Goal of the exercise »
Reproduce, character for character, the entries from their opening line through the line with "With DFT-PBEsol, we obtain for a (112̄0)".

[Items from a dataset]
With DFT-PBEsol, we obtain for a (101) slab of Ti₂RuNi₂Al₅ [P4/mmm] (11.4 Å thick) a D(E) averaged from about 0.2 eV below to about 0.2 eV above E_F of 0.692 states/eV per atom.
With DFT (LDA), we obtain for a 2D slab of SnSiTe₃ [P3̄1m] (1L) a computed E_g of 0.00 eV.
With MACE-MPA-0 (machine-learned potential), we obtain for SrCuGaSi₂ [I4̄m2] a ΔH_f of -0.32 eV/atom.
With DFT-PBEsol, we obtain for a (112̄0) slab of HoTlS₂ [R3̄m] (4.0 Å thick) (remark: not the ground state) a magnetic moment of 1.00 μ_B/atom.
Calculations on a neutral S vacancy in Sc2InS4 [I41/amd] (28-atom cell) with DFT-r2SCAN yield a D(E) averaged from about 0.4 eV below to about 0.4 eV above E_F of 0.296 states/eV per atom.
With HISS, we obtain for a (112̄0) slab of Hf₂ZrNbN₄ [P6̄m2] (4.6 Å thick) a computed E_g of 0.00 eV.
With r2SCAN+D3(BJ), we obtain for a 2D slab of Pt₃PdS₈ [R3̄m] (1L) an IP of 6.60 eV.
With r2SCAN0, we obtain for Cd4Hg2Se5Te [P3m1] a computed maximum bandgap in the neighbourhood of the Fermi energy of 1.243 eV and a computed electronic gap between occupied and empty levels of 1.243 eV.
Calculations on a (112̄0) slab of KBiTe₂ [R3̄m] (4.5 Å thick) with HSE12 yield an electron affinity (EA) of 2.54 eV.
Calculations on ordered Hf₀.₅Ti₀.₅Si₂ [F222] with PET-OMAD-S (machine-learned potential) yield a bulk modulus B of 134 GPa.
Calculations on wolframite-type GaTaO₄ with N12 (remark: doubtful: it includes the strain energy of another functional's geometry) yield a ΔH_f of -2.44 eV/atom.
With DFT-r2SCAN, we obtain for a substitutional antimony impurity at the phosphorus site (Sb_{P}) in CuPN₂ [I4̄2d] (1/10 substitution) a computed maximum bandgap in the neighbourhood of the Fermi energy of 1.353 eV and a computed electronic gap between occupied and empty levels of 1.353 eV.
DFT results

Cd1 Cl2 (space group R3̄m), uniaxial [112̄0] strain of -2% | DFT-LDA | V/N 22.8 A^3/atom; vs lab value: unstrained Cd1 Cl2 (R-3m): volume 24.94 Å³/atom (diffraction)
TiNiSi4 (space group F222) | WC | density of states within about 0.2 eV of the Fermi energy 0.602 states/eV per atom
K3CoF6 (space group Fm-3m) | rSCAN | calculated VBM–CBM gap 0.00 eV
Br1 Cs1 Ge1 I2 (space group Pmmm) | GGA-PBE | calculated min. direct gap 1.885 eV
Al1 Ir1 (space group Pnma) | PET-OMAD-S (machine-learned potential) | E_f -0.60 eV atom⁻¹; vs lab value: Al1 Ir1 (Pm-3m): formation enthalpy -185 kJ/mol (give or take 0.018, by direct synthesis calorimetry)
As1 Cd1 I1 Zn1 (space group R3m) | GGA-PBEsol | lowest Γ-point phonon frequency excluding acoustic modes (imaginary reported as negative) 36.52 cm-1
Hf1 O8 Si1 Sn2 (space group P2), cell parameters taken from Sn₂GeSiO₈ | r²SCAN (remark: doubtful) | harmonic average of the effective mass of holes over crystal directions 2.197 m_0
cubic AlP, biaxially strained by +1.6% in the (001) plane, cell otherwise fixed | GW (G0W0@PBE) | calculated min. direct gap 3.662 eV; vs lab value: unstrained AlP (zincblende, F-43m): smallest direct gap 3.62 eV (298 K)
Calculated properties

According to SevenNet-l3i5 (machine-learned potential), NSc in P6₃mc, #186 (on the lattice of InN) (remark: without LO-TO splitting) has a highest optical phonon frequency at Γ of 469 cm^-1. In experiments on NSc (Fm-3m), the highest zone-centre phonon is 340.7 cm⁻¹ (film, spectroscopic ellipsometry). According to SevenNet-l3i5+D3(BJ) (machine-learned potential), anti-Ruddlesden-Popper OSb₂Sr₄ in I4/mmm, #139 (remark: without LO-TO splitting) has a highest optical phonon frequency at Γ of 307 cm^-1. According to rigid-ion Morse (force field), GeO₈Si₂Zr in P2/m, #10 (remark: without LO-TO splitting) has a highest optical phonon frequency at Γ of 993 cm^-1. At the PET-MAD-S 1.6 (machine-learned potential) level, SnGe2O6 in C2/c (remark: without LO-TO splitting) shows a highest optical phonon frequency at Γ of 960 cm^-1.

Computed values

Q: What does PBEsol+DMFT give for Mo4W2Si3 (C2)?
A: The highest long-lived on-site d-electron moment in the paramagnetic (PM) phase is 0.090 μB, the max. d-shell μ$_{inst}$ is 1.761 μB and the QP mass enhancement is 1.075.

Task: estimate the PBEsol+DMFT result for Mo substituting for V (site 1 of 2) in TaNbV2O6 (R3) (1 in 8).
Answer: highest long-lived on-site d-electron moment in the paramagnetic (PM) phase 2.595 μB and max. d-shell μ$_{inst}$ 2.778 μB

Q: What does PBEsol+DMFT give for Ni$_{5}$PdPt$_{2}$ (Cmmm)?
A: The highest long-lived on-site d-electron moment in the paramagnetic (PM) phase is 0.357 μB, the max. d-shell μ$_{inst}$ is 1.060 μB and the QP mass enhancement is 1.952.

Task: estimate the PBEsol+DMFT result for Ge$_\text{O}$ in zircon-type O$_{4}$ScV (I4$_{1}$/amd) (1 in 24).
Answer: highest long-lived on-site d-electron moment in the paramagnetic (PM) phase 1.009 μB and max. d-shell μ$_{inst}$ 1.691 μB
First-principles data

Crystal & Symmetry & Functional & Result \\
\hline
Zr3PS4 & R-3m & PBEsol & mean atomic volume 21.2 Å³/atom \\
delta-tungstia (0 0 1) & - & r2SCAN & ionisation energy 8.11 eV \\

DFT results

Calculations on a Si dangling bond with two Si back bonds and one O back bond near the Si(001)/HfO2 interface after H addition (0.6 Å inside the Si from interface 2, where its bottom (001) surface meets HfO2) with HSE06 (remark: one site in one model; a lower structure may be missing; this method missed its lab check) yield a binding energy E_b (> 0 if bound) with respect to the H interstitial 7.9 Å deep in Si, for E_F at the Si VBM of 1.82 eV, a binding energy relative to interstitial H at a depth of 7.9 Å in the Si (positive if bound) with the Fermi level at Si midgap of 2.70 eV and an E_bind w.r.t. interstitial H lying 7.9 Å into the Si (ε_F = E_CBM of Si, positive if exothermic) of 2.50 eV.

According to revPBE, Mg3ZnO4 in Cmmm (remark: doubtful: it includes the strain energy of another functional's geometry) has a ΔE (vs. R-3m phase) of -2.57 meV per atom.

First-principles data

HfTa2C3, (001) thin film, film thickness ~10 Å, {110}-oriented with respect to the parent cubic axes, Al in place of the outermost Ta by PBE → avg. NN distance rNN 2.169 Å, thickness between the outermost atoms 8.005 Å, substituent–host nearest-neighbor distance in the film 2.104 Å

Simulation summary

lithium thiogallate (LiGaS2) in Amm2 was studied in DFT (r2SCAN) (remark: doubtful), where its hole mass (harmonic mean over directions) equals 1.577 m_e.

Within HSEsol, Au2GaSb2 in Cmc2_1 is found to have a calculated band gap of 0.0 eV.

Ag4Cu3Al in I4/mmm (uniaxial [001] strain of +3.6%, laterally clamped) was studied in DFT (r2SCAN), where its density of states within about 0.2 eV of the Fermi level equals 0.281 states/eV per atom, its energy relative to the unstrained cell equals 8.076 meV/atom and its uniaxial stress, positive in tension equals 4.617 GPa.

In the lab, unstrained TiSe2 (1T, normal state (1x1x1), P-3m1) shows a band gap of 0.08 eV (300 K, ARPES). titanium diselenide (TiSe2) in P6_3mc ((0001)-plane biaxial strain: +1.6%, cell clamped out of plane) was studied in N12, where its calculated band gap equals 0.0 eV.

- NdAlO3 (R-3c): r2SCAN+D4 volume 10.5 Å³ per atom [experiment: volume 10.69 Å³/atom (diffraction)]
- orthorhombic perovskite TmFeO3: B3LYP volume 11.2 Å³ per atom [experiment: volume 11.10 Å³/atom (diffraction)]
- chalcopyrite CuGaS2: revPBE+D3 volume 18.2 Å³ per atom [experiment: volume 18.72 Å³/atom (diffraction)]
- Pb (Fm-3m): SCAN volume 30.7 Å³ per atom [experiment: volume 30.32 Å³/atom (diffraction)]
- tetragonal BaC2 (I4/mmm): optB86b-vdW volume 22.5 Å³ per atom
- rock-salt LaTe (Fm-3m): r2SCAN+D3 volume 33.6 Å³ per atom [experiment: volume 33.32 Å³/atom (diffraction)]
- B1 CaS: revPBE volume 24.0 Å³ per atom [experiment: volume 23.03 Å³/atom (diffraction)]
- B2 NiAl (Pm-3m): optB86b-vdW volume 11.9 Å³ per atom [experiment: volume 11.96 Å³/atom (diffraction)]
- hexagonal close-packed Re: vdW-DF2 volume 15.9 Å³ per atom [experiment: volume 14.71 Å³/atom (diffraction)]
- HoN (holmium nitride) (Fm-3m): MS2 volume 14.1 Å³ per atom [experiment: volume 14.47 Å³/atom (diffraction)]
- AgInTe2 (silver indium telluride) (I-42d): revTPSS volume 33.8 Å³ per atom [experiment: volume 33.02 Å³/atom (diffraction)]
- B11 TiAu (P4/nmm): BEEF-vdW volume 17.4 Å³ per atom [experiment: TiAu (Pm-3m): volume 17.23 Å³/atom (diffraction)]
- L12 YPd3 (Pm-3m): DFT (LDA) volume 16.2 Å³ per atom [experiment: volume 16.89 Å³/atom (diffraction)]
- Fe3Si (iron silicide) (Fm-3m): HSEsol volume 11.4 Å³ per atom [experiment: volume 11.24 Å³/atom (diffraction)]
- Mn2ZnAs2 (P-3m1): B3LYP volume 21.2 Å³ per atom [experiment: volume 19.13 Å³/atom (diffraction)]
- CeRu2Si2 (cerium ruthenium silicide) (I4/mmm): DFT-PBEsol volume 16.6 Å³ per atom [experiment: volume 17.15 Å³/atom (diffraction)]
- hexagonal MnPtGa: r2SCAN+D4 volume 14.9 Å³ per atom [experiment: volume 15.08 Å³/atom (diffraction)]
- CaC2-type LuC2 (I4/mmm): optB86b-vdW volume 12.6 Å³ per atom
- TmNi2B2C (I4/mmm): vdW-DF3-opt2 volume 10.5 Å³ per atom
- Li2In2SiS6 (Cc): BEEF-vdW volume 23.0 Å³ per atom [experiment: volume 21.87 Å³/atom (296 K, diffraction)]
- HoAu2 (I4/mmm): r2SCAN+D3 volume 20.1 Å³ per atom [experiment: volume 20.15 Å³/atom (diffraction)]
- rock-salt MgS (Fm-3m): RPBE volume 18.4 Å³ per atom [experiment: volume 17.61 Å³/atom (diffraction)]
- rock-salt LiF: vdW-DF-cx volume 8.3 Å³ per atom [experiment: volume 8.17 Å³/atom (diffraction)]
- alpha-BeCl2: MACE-MPA-0 (a learned potential that was trained on PBE), at its own relaxed structure and not DFT's volume 28.9 Å³ per atom [experiment: volume 22.58 Å³/atom (diffraction)]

crystal & space group & method & ρ [g/cm³] & energy above the lowest-energy combination of other phases [meV atom⁻¹] & atomization energy per atom [eV atom⁻¹] & measured \\
\hline
monoclinic ZrO2 & P21/c & r2SCAN & 5.78 & -364 & 7.53 & density 5.7 g/cm³ (monoclinic), cohesive energy 7.562 eV per atom (monoclinic, 0 K) \\
lithium tetrahydroberyllate (Li2BeH4) & No. 112 & r2SCAN & 0.43 & 92 & 2.59 & - \\
NiFeVO5 & C2/c & r2SCAN & 4.31 & 44 & 5.44 & - \\
C1 Cl1 Th1 & No. 164 & r2SCAN+rVV10 & 7.00 & 281 & 6.33 & - \\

First-principles data

[r2SCAN] LaRhP (I41md, #109): EFG V_zz (P) = -1.19 ×10²¹ V/m², η of the EFG at P = 0.43
[r²SCAN+U] Mn15CrO32 (C2/m, #12): EFG V_zz (Cr) = 6.90 ×10²¹ V/m², η of the EFG at Cr = 0.01, modulus of the chromium nuclear quadrupole coupling e²Qq/h = 25.0 MHz, highest nuclear quadrupole resonance frequency of chromium = 12.5 MHz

1. Gd2Co5IrPt4 [Immm]: MACE-MPA-0 (machine-learned potential) formation energy per atom -0.40 eV per atom
2. Sc2GaN3 [Cmcm]: HSE06 formation energy per atom -1.37 eV per atom
3. Na2Ga2SSe3 [R3m]: optB86b-vdW (remark: doubtful: it includes the strain energy of another functional's geometry) formation energy per atom -0.18 eV per atom
4. BP [P-6m2]: HSE06 (remark: doubtful: it includes the strain energy of another functional's geometry) formation energy per atom 1.00 eV per atom; vs experimental value: BP (cubic, F-43m): formation enthalpy -29 kcal/mol (295 K, from violet phosphorus)
5. LiTaTe2 [P63/mmc]: MS-B86bl formation energy per atom -0.56 eV per atom
6. Zr2PdN [R3m]: r²SCAN formation energy per atom -1.17 eV per atom
7. Ba2MgH6 [P-3m1]: RPA@r2SCAN formation energy per atom -0.56 eV per atom
8. HfZr2SSe5 [Cm]: r2SCAN+D3(BJ) formation energy per atom -1.62 eV per atom
9. ordered Ga2CS0.5Se0.5 [I-4]: vdW-DF3-opt2 formation energy per atom -0.14 eV per atom
10. Lu2HfIr3Co3In3 [Imm2]: r²SCAN (remark: not the ground state) formation energy per atom -0.49 eV per atom
11. LuNi4Sn [F-43m]: r²SCAN formation energy per atom -0.37 eV per atom
12. Li2LaAgI6 [P-3m1]: r²SCAN formation energy per atom -1.35 eV per atom
13. Rb2NaInI2Cl2 [P2/m]: r2SCAN+SOC formation energy per atom -1.60 eV per atom
14. AgZn2GaSe4 [I-42m]: PET-OMat-S (machine-learned potential) formation energy per atom -0.57 eV per atom
15. Y3NO3 [R-3m]: PBEsol formation energy per atom -3.00 eV per atom
16. ordered Zr0.5Ti0.5B2 [Immm]: r²SCAN formation energy per atom -1.05 eV per atom
17. MgMoSe4 [P2/c]: HSE06 formation energy per atom -0.45 eV per atom
18. PdAuSb2 [P-3m1]: SevenNet-l3i5 (machine-learned potential) formation energy per atom -0.25 eV per atom
19. D022 TaPt3 [I4/mmm]: BEEF-vdW formation energy per atom -0.67 eV per atom
20. ilmenite NiTiO3: PBEsol (remark: not the ground state) formation energy per atom -2.13 eV per atom; vs experimental value: formation enthalpy -2.4904 eV/atom (298 K)
21. ordered Tl2PtSTe0.5Se0.5 [Cm]: r²SCAN formation energy per atom -0.42 eV per atom
22. V2Co3Ni [Cmmm]: PBEsol formation energy per atom -0.19 eV per atom
23. RbNbSe3 [Cmc21]: BLYP (remark: doubtful: it includes the strain energy of another functional's geometry) formation energy per atom -1.05 eV per atom
24. Rb2TiF4Cl2 [C2/m]: r2SCAN+D3(BJ) (remark: doubtful: it includes the strain energy of another functional's geometry) formation energy per atom -3.07 eV per atom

Computed values

With DFT-r2SCAN, we obtain for triclinic NaPTeO5 (space group P-1, No. 2) an energy offset between the first and second valence bands of 0.23 eV.
With DFT-r2SCAN, we obtain for orthorhombic BaSiN2 (space group Cmce, No. 64) an energy offset between the first and second valence bands of 0.19 eV.
Calculations on monoclinic CuScW2O8 (space group C2/c, No. 15) with DFT-r2SCAN yield an energy offset between the first and second valence bands of 0.00 eV.
With r²SCAN+rVV10, we obtain for triclinic Cs2Li2SiS4 (space group P-1, No. 2) an energy offset between the first and second valence bands of 0.04 eV.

DFT results

## CHNH(a) → CH(a) + NH(a) on the molybdenum (321) surface
optB88-vdW//rev-vdW-DF2 results
remark: the same calculation in rev-vdW-DF2 missed its lab check
activation barrier from the adsorbed reactant: 0.57 eV

## a free-standing (10-10) film of 12 cation layers cut from α (corundum, R-3c) Al2O3, indexed on a 4.8 × 4.8 × 13.0 Å cell, with 3 HF taken up on each face per 62 Å² cell
r2SCAN+rVV10 results
remark: not checked against measurements
mean bond length of O bound to 3 cations (at the surface): 1.82 Å
mean Bader charge of O bound to 3 cations (at the surface): -1.64 e
mean bond length of OH bound to 2 cations (at the surface): 1.88 Å
mean Bader charge of OH bound to 2 cations (at the surface): -0.83 e
mean bond length of OH bound to 3 cations (at the surface): 1.99 Å
mean Bader charge of OH bound to 3 cations (at the surface): -0.84 e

Exercise output »
With DFT-PBEsol, we obtain for a (101) slab of Ti₂RuNi₂Al₅ [P4/mmm] (11.4 Å thick) a D(E) averaged from about 0.2 eV below to about 0.2 eV above E_F of 0.692 states/eV per atom.
With DFT (LDA), we obtain for a 2D slab of SnSiTe₃ [P3̄1m] (1L) a computed E_g of 0.00 eV.
With MACE-MPA-0 (machine-learned potential), we obtain for SrCuGaSi₂ [I4̄m2] a ΔH_f of -0.32 eV/atom.
With DFT-PBEsol, we obtain for a (112̄0) slab of HoTlS₂ [R3̄m] (4.0 Å thick) (remark: not the ground state) a magnetic moment of 1.00 μ_B/atom.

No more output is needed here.